__EXERCISE DESCRIPTION__
The data follows this line. Copy verbatim the line with "the gas-phase dissociative ionization e⁻ + SnHI" and each line after it to the end.

__RECORDS SHOWN__

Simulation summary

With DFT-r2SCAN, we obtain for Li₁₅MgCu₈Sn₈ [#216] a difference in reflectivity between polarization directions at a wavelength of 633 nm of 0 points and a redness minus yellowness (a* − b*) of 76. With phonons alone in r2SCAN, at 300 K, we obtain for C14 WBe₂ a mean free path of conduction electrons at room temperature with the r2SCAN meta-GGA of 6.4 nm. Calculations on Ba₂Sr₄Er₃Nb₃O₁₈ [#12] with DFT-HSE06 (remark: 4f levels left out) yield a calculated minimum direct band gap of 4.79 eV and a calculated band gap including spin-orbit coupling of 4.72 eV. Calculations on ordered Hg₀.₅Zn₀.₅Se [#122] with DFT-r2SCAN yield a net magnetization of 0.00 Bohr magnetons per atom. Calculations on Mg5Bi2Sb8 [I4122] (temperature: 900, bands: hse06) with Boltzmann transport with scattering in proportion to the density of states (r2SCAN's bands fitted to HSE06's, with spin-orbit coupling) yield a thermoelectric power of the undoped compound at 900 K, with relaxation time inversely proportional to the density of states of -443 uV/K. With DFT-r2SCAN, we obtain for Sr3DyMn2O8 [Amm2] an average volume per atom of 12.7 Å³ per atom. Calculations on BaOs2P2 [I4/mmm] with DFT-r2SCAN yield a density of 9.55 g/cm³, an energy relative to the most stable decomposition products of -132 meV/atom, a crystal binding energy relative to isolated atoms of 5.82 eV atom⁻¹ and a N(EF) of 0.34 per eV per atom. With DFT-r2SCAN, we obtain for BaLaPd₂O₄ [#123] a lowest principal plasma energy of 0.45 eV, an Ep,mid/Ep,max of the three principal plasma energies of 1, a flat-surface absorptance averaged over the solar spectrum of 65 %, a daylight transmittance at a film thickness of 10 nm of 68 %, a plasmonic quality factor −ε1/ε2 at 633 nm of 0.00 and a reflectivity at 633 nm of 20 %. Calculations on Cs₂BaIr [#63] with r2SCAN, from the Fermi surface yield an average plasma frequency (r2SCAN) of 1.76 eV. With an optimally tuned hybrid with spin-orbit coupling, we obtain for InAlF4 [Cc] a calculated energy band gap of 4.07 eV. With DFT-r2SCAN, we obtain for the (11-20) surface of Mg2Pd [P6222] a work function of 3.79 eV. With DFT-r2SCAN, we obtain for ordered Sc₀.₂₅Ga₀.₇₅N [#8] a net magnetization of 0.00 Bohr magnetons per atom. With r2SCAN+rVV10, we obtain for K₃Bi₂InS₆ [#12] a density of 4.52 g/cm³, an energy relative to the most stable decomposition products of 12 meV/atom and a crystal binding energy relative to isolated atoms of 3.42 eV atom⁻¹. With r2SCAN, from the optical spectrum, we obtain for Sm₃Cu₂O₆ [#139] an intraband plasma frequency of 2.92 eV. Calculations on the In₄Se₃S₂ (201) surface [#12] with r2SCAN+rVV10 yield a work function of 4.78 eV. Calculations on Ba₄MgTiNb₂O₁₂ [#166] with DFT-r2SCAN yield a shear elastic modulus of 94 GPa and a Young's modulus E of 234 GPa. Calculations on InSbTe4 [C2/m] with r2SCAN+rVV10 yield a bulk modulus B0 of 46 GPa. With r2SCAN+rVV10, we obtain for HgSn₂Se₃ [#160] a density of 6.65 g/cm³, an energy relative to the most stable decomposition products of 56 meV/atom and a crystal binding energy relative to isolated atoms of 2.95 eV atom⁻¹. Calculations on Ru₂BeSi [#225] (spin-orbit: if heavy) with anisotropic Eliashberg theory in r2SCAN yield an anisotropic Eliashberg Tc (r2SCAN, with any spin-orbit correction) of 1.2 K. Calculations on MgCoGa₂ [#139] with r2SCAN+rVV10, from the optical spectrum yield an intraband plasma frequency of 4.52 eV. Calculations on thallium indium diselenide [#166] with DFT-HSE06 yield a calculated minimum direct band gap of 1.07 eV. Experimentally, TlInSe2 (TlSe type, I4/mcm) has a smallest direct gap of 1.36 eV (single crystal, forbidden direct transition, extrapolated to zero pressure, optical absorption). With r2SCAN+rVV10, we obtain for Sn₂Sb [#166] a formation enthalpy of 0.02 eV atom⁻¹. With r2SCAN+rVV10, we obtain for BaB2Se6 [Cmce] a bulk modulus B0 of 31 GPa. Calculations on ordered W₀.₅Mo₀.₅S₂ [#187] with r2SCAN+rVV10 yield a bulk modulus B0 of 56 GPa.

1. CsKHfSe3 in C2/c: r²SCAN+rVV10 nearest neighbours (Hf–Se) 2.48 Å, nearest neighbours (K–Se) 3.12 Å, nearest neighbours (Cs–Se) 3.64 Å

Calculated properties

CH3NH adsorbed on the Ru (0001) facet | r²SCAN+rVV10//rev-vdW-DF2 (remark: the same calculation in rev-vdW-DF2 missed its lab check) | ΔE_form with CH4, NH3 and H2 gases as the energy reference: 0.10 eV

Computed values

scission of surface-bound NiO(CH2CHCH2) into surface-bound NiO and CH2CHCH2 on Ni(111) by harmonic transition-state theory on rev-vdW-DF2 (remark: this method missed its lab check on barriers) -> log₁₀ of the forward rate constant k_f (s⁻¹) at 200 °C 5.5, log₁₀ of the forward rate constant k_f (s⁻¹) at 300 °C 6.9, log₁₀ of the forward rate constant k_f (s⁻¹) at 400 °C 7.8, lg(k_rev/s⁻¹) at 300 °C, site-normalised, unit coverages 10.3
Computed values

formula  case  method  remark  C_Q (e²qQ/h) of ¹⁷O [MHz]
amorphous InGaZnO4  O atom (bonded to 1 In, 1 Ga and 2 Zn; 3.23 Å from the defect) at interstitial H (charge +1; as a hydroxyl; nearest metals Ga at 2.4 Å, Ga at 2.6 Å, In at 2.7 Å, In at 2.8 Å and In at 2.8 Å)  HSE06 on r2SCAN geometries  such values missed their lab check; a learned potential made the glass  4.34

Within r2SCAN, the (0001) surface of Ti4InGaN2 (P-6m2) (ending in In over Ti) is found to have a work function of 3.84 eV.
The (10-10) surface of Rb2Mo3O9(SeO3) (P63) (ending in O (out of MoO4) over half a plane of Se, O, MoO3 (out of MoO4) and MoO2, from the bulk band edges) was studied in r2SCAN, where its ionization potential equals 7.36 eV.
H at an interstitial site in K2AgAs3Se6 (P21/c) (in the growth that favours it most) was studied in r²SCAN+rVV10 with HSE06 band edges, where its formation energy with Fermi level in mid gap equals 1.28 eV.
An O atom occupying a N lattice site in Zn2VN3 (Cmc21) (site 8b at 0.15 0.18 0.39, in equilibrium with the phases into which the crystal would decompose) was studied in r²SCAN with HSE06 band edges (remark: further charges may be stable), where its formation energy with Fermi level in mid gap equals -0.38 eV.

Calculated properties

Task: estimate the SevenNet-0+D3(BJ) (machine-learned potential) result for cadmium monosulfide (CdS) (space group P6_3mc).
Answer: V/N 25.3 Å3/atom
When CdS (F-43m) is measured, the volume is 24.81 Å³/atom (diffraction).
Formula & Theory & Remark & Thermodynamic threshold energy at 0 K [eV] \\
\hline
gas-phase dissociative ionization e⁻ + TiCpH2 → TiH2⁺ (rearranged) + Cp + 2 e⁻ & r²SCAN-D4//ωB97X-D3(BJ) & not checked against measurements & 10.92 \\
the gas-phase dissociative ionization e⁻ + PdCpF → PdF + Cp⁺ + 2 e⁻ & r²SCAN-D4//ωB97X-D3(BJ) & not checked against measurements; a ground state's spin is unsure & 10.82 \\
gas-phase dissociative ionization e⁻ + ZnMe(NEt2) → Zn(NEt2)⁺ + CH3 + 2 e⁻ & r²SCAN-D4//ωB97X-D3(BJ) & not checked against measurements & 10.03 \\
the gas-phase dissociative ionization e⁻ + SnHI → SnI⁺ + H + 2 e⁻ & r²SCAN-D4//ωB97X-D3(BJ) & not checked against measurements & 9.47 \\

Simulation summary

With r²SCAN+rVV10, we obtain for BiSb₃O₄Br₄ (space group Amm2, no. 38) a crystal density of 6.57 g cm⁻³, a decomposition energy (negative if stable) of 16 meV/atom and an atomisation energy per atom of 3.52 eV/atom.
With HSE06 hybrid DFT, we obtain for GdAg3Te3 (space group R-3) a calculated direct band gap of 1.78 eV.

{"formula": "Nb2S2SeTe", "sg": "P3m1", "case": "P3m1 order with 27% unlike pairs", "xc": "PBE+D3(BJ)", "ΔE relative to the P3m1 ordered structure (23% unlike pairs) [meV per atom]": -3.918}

__EXERCISE ANSWER__
the gas-phase dissociative ionization e⁻ + SnHI → SnI⁺ + H + 2 e⁻ & r²SCAN-D4//ωB97X-D3(BJ) & not checked against measurements & 9.47 \\

Simulation summary

With r²SCAN+rVV10, we obtain for BiSb₃O₄Br₄ (space group Amm2, no. 38) a crystal density of 6.57 g cm⁻³, a decomposition energy (negative if stable) of 16 meV/atom and an atomisation energy per atom of 3.52 eV/atom.
With HSE06 hybrid DFT, we obtain for GdAg3Te3 (space group R-3) a calculated direct band gap of 1.78 eV.

{"formula": "Nb2S2SeTe", "sg": "P3m1", "case": "P3m1 order with 27% unlike pairs", "xc": "PBE+D3(BJ)", "ΔE relative to the P3m1 ordered structure (23% unlike pairs) [meV per atom]": -3.918}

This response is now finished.